I have a single computation node with 32 CPUs. I have defined two different partitions that both use this node. If I for example send two jobs on partition A requesting 20 CPUs and 25 CPUs, the second job will wait for resources. If instead I sent them on the two separate partitions, 20 CPUs on A and 25 CPUs on B, both start. If I run scontrol show node, it claims only 25 CPUs are allocated.

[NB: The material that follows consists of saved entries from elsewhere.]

Calculated properties

At the SOGGA11 level, ordered Mg1.5Cd0.5Cu in P4/mmm shows a V/N of 18.5 Å³/atom.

Simulation summary

r2SCAN predicts that Ni₄CuAl₃ [P4/mmm] has a volume per atom of 12 Å^3/atom.

r2SCAN gives CaRh₆Sb₄ [P6̄m2] an average atomic basin volume of calcium from Bader analysis of 13.5 Å^3, an average atomic basin volume of rhodium from Bader analysis of 18.2 Å^3 and an average atomic basin volume of antimony from Bader analysis of 19.1 Å^3.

Computed values

According to DFT-r2SCAN, WNbVCrC3 [No. 6] has a mean bond length at the V site for 3-fold coordination of 2.021 angstrom and a mean bond length at the Cr site for 3-fold coordination of 1.996 angstrom.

Task: estimate the r2SCAN result for an In_{Te} center in vacancy-ordered double perovskite Cs2TeCl6 (1 out of 4).
Answer: substitutional energy -1.5 eV

Task: estimate the PBE result for a nanosheet of 2H-WTe2 (layer number N = 1).
Answer: valence band maximum below the vacuum level 4.7 eV

Q: What does r2SCAN+rVV10 give for a nanosheet of WMoSeTe3 (P21/m) (layer number N = 1) (remark: doubtful)?
A: The valence band maximum below the vacuum level is 4.9 eV.

Task: estimate the HSE06@PBE result for a Te_{Se}^{0} center in Cd2SeTe (P-4m2) (32-atom simulation cell).
Answer: theoretical width of the largest electronic gap close to E_F 1.224 eV and theoretical E_LUMO − E_HOMO 1.224 eV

It plainly seems that the two partitions are not respecting the resource allocation of each other despite sharing node. I have turned OverSubscribe=NO and had no success.
Below is my slurm.conf
MpiDefault=none
ProctrackType=proctrack/linuxproc
TaskPlugin=task/affinity,task/cgroup
ReturnToService=1
#
##Debug
SlurmUser=slurm
RebootProgram="/usr/sbin/reboot"
SlurmctldPidFile=/var/run/slurmctld.pid
SlurmdPidFile=/var/run/slurmd.pid
SlurmdSpoolDir=/var/spool/slurmd
StateSaveLocation=/var/spool/slurmSave
# # SCHEDULING
SchedulerType=sched/builtin
SchedulerParameters=preempt_youngest_first,preempt_strict_order
PriorityType=priority/basic
SelectType=select/cons_res
SelectTypeParameters=CR_Core_Memory,CR_ONE_TASK_PER_CORE
PreemptType=preempt/partition_prio
PreemptMode=suspend,gang
SlurmctldParameters=preempt_send_user_signal
AccountingStorageType=accounting_storage/slurmdbd
AccountingStorageTRES=gres/license
ClusterName=simulation
#JobAcctGatherFrequency=30
JobAcctGatherType=jobacct_gather/cgroup
#SlurmctldDebug=debug5
#SlurmdDebug=debug5
SlurmctldLogFile=/var/log/slurmLog/slurmctld.log
SlurmSchedLogFile=/var/log/slurmLog/slurmsched.log
SlurmdLogFile=/var/log/slurmLog/slurmd.log
JobCompType=jobcomp/filetxt
# # Licenses as generic resources
GresTypes=license
# #
# # COMPUTE NODES
NodeName=cl014 Sockets=2 CoresPerSocket=16 ThreadsPerCore=1 State=UNKNOWN RealMemory=237852
PartitionName=A MaxTime=INFINITE PriorityTier=2 PreemptMode=suspend Default=NO Nodes=se-got-cl014 OverSubScribe=NO
PartitionName=B MaxTime=INFINITE PriorityTier=2 PreemptMode=suspend Default=NO Nodes=se-got-cl014 OverSubscribe=NO
What are we getting wrong?
Nodes=se-got-cl014butNodeName=cl014?